Why doing what you describe might work quite well in practice (not that that is a good reason to do anything) is because of tricks that are often employed in software that implements nMDS. In the **vegan** package for R, Jari Oksanen implemented some best-practice recommendations from the ecology literature. One of those involves rotating the resultant nMDS mapping using principal components so that we get a nicer map; what this does it set the direction of greatest spread in the locations of samples in the original nMDS mapping as the new horizontal axis (NMDS1), and the next largest direction of spread (subject to that direction being orthogonal to the first) is used as the new vertical axis of the plot (NMDS2). Now, if there are strong gradients in your species data, these should be evident in the dissimilarities and evident in the nMDS mapping, and because we just rotated the mapping using principal components, it is not surprising that NMDS1 can also be interpreted in terms of the environment or as representing some component of *species compositional change* for use in a subsequent model. So taking NMDS1 *only* works as well as it does in practice because we made the arbitrary choice to rotate the original nMDS solution using PCA.

Finally, a comment on the use of PCA axes. Often people just take PC1. Or perhaps they take PCs 1-3 because some test or other suggested that they were the "significant" axes. What they are doing is taking the coordinates of a mapping of the data into 1 or 3 dimensions and then using all of the dimensions that represent structure in the original data. That some people sometimes take PC2 only, reflects the fact that the individual PCs are orthogonal to one another — PC2 explains a different part of the variation in the original data set (when decomposed via linear combinations of the original variables). nMDS solutions are not necessarily (and are unlikely to be) orthogonal *in terms of the original data* (the fact that in some software we do rotation so that in the rotated coordinate system the new axes are orthogonal to one another, this is not with respect to the original data).

in short nMDS "axes" and PCA axes are two very different things and shouldn't be thought of as being the same kind of thing.

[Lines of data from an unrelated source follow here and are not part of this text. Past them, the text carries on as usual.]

First-principles data

- m-zirconia, tungsten substituting for zirconium (W_Zr), charge +2, atom: Zr with 7 O at 2.04 to 2.22 Å, 4.0 Å from the defect: r2SCAN ground-state q_Bader(Zr) 2.68 e, Δq_Bader(Zr) relative to the pristine bulk 0.02 e
- H–Si(100)(2×1) with one Si–H bond per dimer atom, Zr atom (bonded to 4 Cl and H) of intact adsorbed ZrCl4, adsorbed at a surface density of 0.85 × 10¹⁴ per cm²: r2SCAN on r2SCAN+rVV10 geometries Bader atomic charge q(Zr) in the electronic ground state 2.32 e
- platinum [Fm-3m], Pt-site Zr at the (111) ISF: r2SCAN Bader charge of Zr at the site nearest the fault plane 1.95 e, nearest-neighbor distance of Zr on the site nearest the fault plane 2.788 angstrom, Bader charge on Zr in the bulk-like region far from the fault 1.95 e, Zr nearest-neighbour distance far from the fault plane 2.781 angstrom, relaxation volume far from the fault 4.2 Å3
- zircon-type ZrSiO4, hydrogen interstitial defect (H_i), charge -1, atom: Zr with 8 O at 2.13 to 2.29 Å, 4.1 Å from the defect: r2SCAN ground-state q_Bader(Zr) 2.74 e, Δq_Bader(Zr) relative to the pristine bulk -0.01 e
- amorphous ZrO2 between Pt(111) electrodes, Zr atom (bonded to 6 O at 2.04 to 2.45 Å and 1 Pt at 2.81 Å; 2.8 Å into the amorphous ZrO2 from the electrode's outer plane) in a stack: r2SCAN (remark: one small model of the interface) net atomic charge of Zr from Bader analysis of the ground state 2.54 e, electron gain Δn at the core-hole site (bands within ~1 eV of EF) 0.18
- Al3Sc [Pm-3m], Zr on Sc's site at the superlattice intrinsic stacking fault on (111), with a shift of 1/3[-1-12]: r2SCAN Bader charge of Zr at the site nearest the fault plane 0.90 e, nearest-neighbor distance of Zr on the site nearest the fault plane 2.892 angstrom, Bader charge on Zr in the bulk-like region far from the fault 0.85 e, Zr nearest-neighbour distance far from the fault plane 2.9 angstrom, relaxation volume far from the fault -0.4 Å3
- copper [Fm-3m], Zr substituting for Cu at the unstable stacking fault for 1/2[1-10] slip on (110): r2SCAN Bader charge of Zr at the site nearest the fault plane 1.58 e, nearest-neighbor distance of Zr on the site nearest the fault plane 2.495 angstrom, Bader charge on Zr in the bulk-like region far from the fault 1.51 e, Zr nearest-neighbour distance far from the fault plane 2.619 angstrom, relaxation volume far from the fault 11.7 Å3
- gallium nitride [P6_3mc], substitutional Zr on the Ga site at the (0001) extrinsic stacking fault, charge state +1: r2SCAN Bader charge of Zr at the site nearest the fault plane 2.30 e, nearest-neighbor distance of Zr on the site nearest the fault plane 2.05 angstrom, Bader charge on Zr in the bulk-like region far from the fault 2.32 e, Zr nearest-neighbour distance far from the fault plane 2.052 angstrom
- β-Si3N4(0001) with 6.0 NH2 and 6.0 NH per nm², Zr atom (in Cl3Zr; bonded to 3 Cl, and to 4 N of the surface) of the adsorbed product of the step N-H* + ZrCl4 → N-ZrCl3* + HCl, coverage 0.67 per nm²: r2SCAN on r2SCAN+rVV10 geometries (remark: the product may have lower forms; less sure, as electrons probably drifted into a level that the hole pulls down) q_Bader(Zr) with the core hole (hole charge included) 2.34 e, gain in QTAIM electron population of the adsorbate due to the core hole (exaggerates the charge transfer) 0.63
- HZO [Pc], carbon substituting for oxygen paired with carbon substituting for oxygen (C_O–C_O), polar orthorhombic, plane-by-plane Hf/Zr (001) stacking, charge q = 0, at the O position with 2 bonds to Hf (d = 2.12–2.24 Å) and 2 to Zr (d = 2.15–2.26 Å) and that with 2 bonds to Hf (d = 2.13–2.25 Å) and 2 to Zr (d = 2.13–2.26 Å): r2SCAN 2-atom average of the Zr net atomic charge (Bader) at 2.1 Å from the defect center 2.45 e, Bader effective charge of an individual O atom at a distance of 2.7 Å from the defect center -1.31 e, 2-atom average of the O net atomic charge (Bader) at 2.9 Å from the defect center -1.31 e, Bader effective charge of an individual Hf atom at a distance of 2.9 Å from the defect center 2.61 e, Bader effective charge of an individual Hf atom at a distance of 3.0 Å from the defect center 2.62 e, 2-atom average of the O net atomic charge (Bader) at 3.0 Å from the defect center -1.34 e
- Ru [Fm-3m], Zr on Ru's site at the coherent twin boundary on (111): r2SCAN Bader charge of Zr at the site nearest the fault plane 1.58 e, nearest-neighbor distance of Zr on the site nearest the fault plane 2.719 angstrom, Bader charge on Zr in the bulk-like region far from the fault 1.60 e, Zr nearest-neighbour distance far from the fault plane 2.756 angstrom, relaxation volume far from the fault 7.6 Å3
- one Zr atom on free-standing monolayer h-BN with a four-atom hole (one N and its three neighbours) whose 6 rim atoms are replaced by O, where it lands: r2SCAN+rVV10 Bader charge on the Zr atom 0.73 e, Hirshfeld moment on Zr 2.21 μ_B, total spin moment of the cell 2 μ_B, shortest zirconium–oxygen distance 2.53 angstrom, shortest zirconium–boron distance 2.96 angstrom
- single zirconium adatom on suspended monolayer MoSe2 (1H polytype) without defects, at its landing site: r2SCAN+rVV10 Bader charge on the Zr atom 1.09 e, Hirshfeld moment on Zr 1.98 μ_B, total spin moment of the cell 4 μ_B, shortest zirconium–selenium distance 2.57 angstrom, shortest zirconium–molybdenum distance 3.29 angstrom
- TiN(111)/o-Hf0.5Zr0.5O2/TiN(111) capacitor with 5.6 excess O atoms/nm², Zr atom (bonded to 6 O at 2.06 to 2.38 Å; 2.1 Å from the defect's centre; 2.8 Å into the orthorhombic Hf0.5Zr0.5O2 from the electrode's outer plane that the polarization points away from) at an O vacancy (3.8 Å into the orthorhombic Hf0.5Zr0.5O2 from the electrode's outer plane that the polarization points away from) in a stack: r2SCAN (remark: one small model of the interface; the oxide has a head-to-head domain wall) net atomic charge of Zr from Bader analysis of the ground state 2.35 e, electron gain Δn at the core-hole site (bands within ~1 eV of EF) 0.83
- silicon carbide [P6_3mc], Zr substituting for Si at the (0001) triple Shockley-type stacking fault, (5,3) in Zhdanov notation,, 4H polytype, Zhdanov notation read towards the Si face, charge state 0: r2SCAN (VASP) Bader charge of Zr at the site nearest the fault plane 2.0 e, minimum Zr–C separation for the site nearest the fault plane 2.104 angstrom, Zr off-site displacement (site nearest the fault plane) 0.01 angstrom, Bader charge on Zr in the bulk-like region far from the fault 2.0 e, d_min(Zr–C) far from the fault 2.108 angstrom, Zr off-site displacement (far from the fault plane) 0.07 angstrom
- amorphous SiO2 with 4.1 OH per nm², Zr atom (in Cl2Zr; bonded to 2 Cl, and to 2 O of the surface) of the adsorbed product of the step O-H* + O-ZrCl3* → (O)2ZrCl2* + HCl (earlier: ZrCl4 binds at O-H and loses Cl as HCl), coverage 0.69 per nm²: r2SCAN on r2SCAN+rVV10 geometries (remark: one small patch, and a learned potential made the glass; the surface is metastable, as it has a lower form; the product may have lower forms) Bader atomic charge q(Zr) in the electronic ground state 2.51 e, q_Bader(Zr) with the core hole (hole charge included) 2.52 e, gain in QTAIM electron population of the adsorbate due to the core hole (exaggerates the charge transfer) 0.47
- fully oxygen-covered TiN(111), with the O adatoms extending the N sublattice and a third of them carrying H, Zr atom (bonded to 4 Cl, and to O of the surface) of intact adsorbed ZrCl4, adsorbed at a surface density of 1.08 × 10¹⁴ per cm²: r2SCAN on r2SCAN+rVV10 geometries (remark: an idealized termination) Bader atomic charge q(Zr) in the electronic ground state 2.43 e, q_Bader(Zr) with the core hole (hole charge included) 2.18 e, gain in QTAIM electron population of the adsorbate due to the core hole (exaggerates the charge transfer) 0.96
- single Zr atom on a pristine graphene monolayer without a substrate, at its landing site: r2SCAN+rVV10 Bader charge on the Zr atom 0.84 e, Hirshfeld moment on Zr 2.46 μ_B, total spin moment of the cell 3.25 μ_B, shortest zirconium–carbon distance 2.47 angstrom
- indium phosphide [F-43m], Zr substituting for In at the (110) antiphase boundary, laterally displaced from the ideal structure, net charge +1 e (e > 0): r2SCAN Bader charge of Zr at the site nearest the fault plane 1.67 e, nearest-neighbor distance of Zr on the site nearest the fault plane 2.491 angstrom, Bader charge on Zr in the bulk-like region far from the fault 1.88 e, Zr nearest-neighbour distance far from the fault plane 2.533 angstrom
- ZrN(100) (clean surface), surface Zr atom (bonded to 5 N; 0.1 Å below the surface's top heavy atom; one of 13 alike): r2SCAN on r2SCAN+rVV10 geometries Bader atomic charge q(Zr) in the electronic ground state 1.98 e, q_Bader(Zr) with the core hole (hole charge included) 1.60 e
- hydroxylated α-Al2O3(0001) (15.3 bridging OH/nm²), Zr atom (bonded to 4 Br, and to 3 O of the surface) of intact adsorbed ZrBr4, adsorbed at a surface density of 0.73 × 10¹⁴ per cm²: r2SCAN on r2SCAN+rVV10 geometries Bader atomic charge q(Zr) in the electronic ground state 2.41 e, q_Bader(Zr) with the core hole (hole charge included) 2.27 e, gain in QTAIM electron population of the adsorbate due to the core hole (exaggerates the charge transfer) 0.33
- Zr atom inserted into amorphous TaN, relaxed from the largest voids, site-averaged: r2SCAN (remark: a learned potential made the glass) Bader charge of Zr at its equilibrium site 1.82 e, Bader volume of Zr at its equilibrium site 12.5 Å3, m_Zr at the local minimum 0.0 μ_B, shortest interatomic distance from Zr after relaxation 2.17 angstrom
- MgO(100) (clean surface), Zr atom (bonded to 4 Cl, and to O of the surface) of intact adsorbed ZrCl4, adsorbed at a surface density of 0.71 × 10¹⁴ per cm²: r2SCAN on r2SCAN+rVV10 geometries (remark: a bond of the surface opens; less sure, as electrons probably drifted into a level that the hole pulls down) q_Bader(Zr) with the core hole (hole charge included) 2.33 e, gain in QTAIM electron population of the adsorbate due to the core hole (exaggerates the charge transfer) 0.40
- one Zr atom on free-standing monolayer 1H-MoS2 with three empty S columns about one ring, where it lands: r2SCAN+rVV10 Bader charge on the Zr atom 1.35 e, Hirshfeld moment on Zr 0.01 μ_B, total spin moment of the cell 0 μ_B, shortest zirconium–molybdenum distance 2.62 angstrom, shortest zirconium–sulfur distance 2.79 angstrom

Computed values

Formula, Space group, System, Theory, Remark, Result, measured
CuN3, I41/amd, at 4 GPa, rev-vdW-DF2, -, atomic volume 10.5 Å3/atom, -
CrW₃Zr₂, R-3m, -, OFR2, -, D(E) averaged from about 0.2 eV below to about 0.2 eV above EF 0.506 states/eV per atom, -
Cd5Zn2Se2Te5, R3m, +1.6% uniaxial strain along [0001], HSE06, -, theoretical energy band gap 0.98 eV, -
ordered Ge₁.₅Si₀.₅C, Cm, -, HSE06, doubtful: it includes the strain energy of another functional's geometry, E_f 0.47 eV atom⁻¹, -
Co5Ag3, Pmm2, -, r2SCAN, doubtful: it includes the strain energy of another functional's geometry, E_f 0.39 eV atom⁻¹, -
Bi4As2Te3, P-3m1, -, SevenNet-l3i5+D3(BJ) (machine-learned potential), -, elastic stiffness coefficient c44 27.05 GPa; Hill-averaged Poisson ratio 0.319, -
Co₆Pt₅Mn, Cmmm, -, PET-OMat-S (machine-learned potential), -, Voigt–Reuss–Hill shear modulus 133.7 GPa; VRH Young's modulus 319.5 GPa; Hill-averaged Poisson ratio 0.195; isotropic aggregate VP 4.800 km/s; isotropic aggregate VS 2.953 km/s; Debye temperature from elastic constants 418.1 K, -
AuRhSe2, P63/mmc, +6.75% shear strain between [0001] and [11-20], mBEEF, -, "theoretical direct gap Eg,dir 1.183 eV", -
Mn2NiZnC, P4/mmm, spins parallel, PBEsol, -, a-axis length 3.782 Å; unit-cell parameter c 3.760 Å; theoretical density 7.596 g/cc; mean nearest-neighbour (NN) spacing 2.042 Å, -
Sr4PBiSe, I4mm, -, MACE-MPA-0+D3(BJ) (machine-learned potential), -, E_f -1.05 eV atom⁻¹, -
Fe₂PdTe₄, C2/m, ferromagnetic alignment, SOGGA11, -, magnetization M 0.27 μB per atom, -
Zr₂Si, P4/nmm, -, r2SCAN, -, atomic volume 19.6 Å3/atom, Zr2Si (I4/mcm): volume 19.29 Å³/atom (diffraction)
Mn₃CrMo₄, P4/mmm, "+3% biaxial strain parallel to (001), zero out-of-plane strain", PBEsol, -, D(E) averaged from about 0.2 eV below to about 0.2 eV above EF 1.315 states/eV per atom; spin polarization near EF 47.49 %; largest single-site spin moment (m_max) 1.136 Bohr magnetons; strain energy 36.94 meV/atom; mean biaxial stress (tension positive) 13.33 GPa, -
CmPt₂, Fd-3m, +1% strain applied along the [111] axis, r2SCAN, -, magnetization M 2.35 μB per atom, -
Ca2TaTiO6, R3, -, MACE-MPA-0 (machine-learned potential), -, elastic stiffness coefficient c44 78.74 GPa; Hill-averaged Poisson ratio 0.305; isotropic aggregate VP 6.764 km/s; isotropic aggregate VS 3.582 km/s; Debye temperature from elastic constants 517.4 K, -
InCdPt₁₀, Cmmm, -, r2SCAN, -, atomic volume 15.9 Å3/atom, -
HfBi₂CaO₆, R3, -, mBJ, doubtful, harmonic mean of the directional hole effective masses 3.362 m_e, -
Bi₂ZnSr₃O₉, P-3m1, -, HSE06, doubtful, theoretical energy band gap 0.27 eV, -
Na2ScBiSe2S2, P2/m, +1% biaxial strain in the (001) plane, SevenNet-0+D3(BJ) (machine-learned potential), -, atomic volume 23.0 Å3/atom, -
Ni₉Pd₂Co, I4/mmm, "I4/mmm configuration, 56% heteroatomic pairs", PBEsol, -, D(E) averaged from about 0.4 eV below to about 0.4 eV above EF 1.431 states/eV per atom; spin polarization near EF -63.71 %; largest single-site spin moment (m_max) 1.796 Bohr magnetons; relative energy vs. P4/mmm ordering 3.989 meV/atom, -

This is not to say that you can't take the nMDS mapping and use it in a model; we already do that in two different ways in **vegan** for example. In `envfit()`

we fit the linear model

$$y = beta_1 X_1 + beta_2 X_2 + varepsilon$$

where $y$ is the thing we're interested in and $X_1$ and $X_2$ are the coordinates on NMDS1 and NMDS2 respectively. This fits a plane through the mapping in terms of these two coordinates. You could extend this to an interaction term too, although because of the PCA rotation we do with `metaMDS()`

, this is probably not that useful if you're assuming a linear model. I also suspect that this is going to give you a terrible fit if the truth is not linear and I think we would have good reason to think the underlying relationships are nonlinear because the nMDS only aims to preserve the rank order of the original dissimilarities.

We also fit a nonlinear model of a similar nature using `ordisurf()`

, which fits the GAM

$$y = f(X_1, X_2) + varepsilon$$

with the same meaning for $X_1$ and $X_2$. Now the model describes a smooth surface.

If you were to include something like the latter in a subsequent model, then I would argue that this usage is perfectly acceptable. What I disagree with is why it makes any sense whatsoever to pick and choose from the resulting nMDS "axes" to use one of them in a model. What the GAM/`ordisurf()`

method is doing is determining if there is any relationship between the *spatial configuration* of the samples in nMDS space and the response. As we're using the configuration as a whole, we're respecting the way that configuration was determined and the special nature of the rank-order preserving behaviour of Euclidean distances among the samples in the configuration.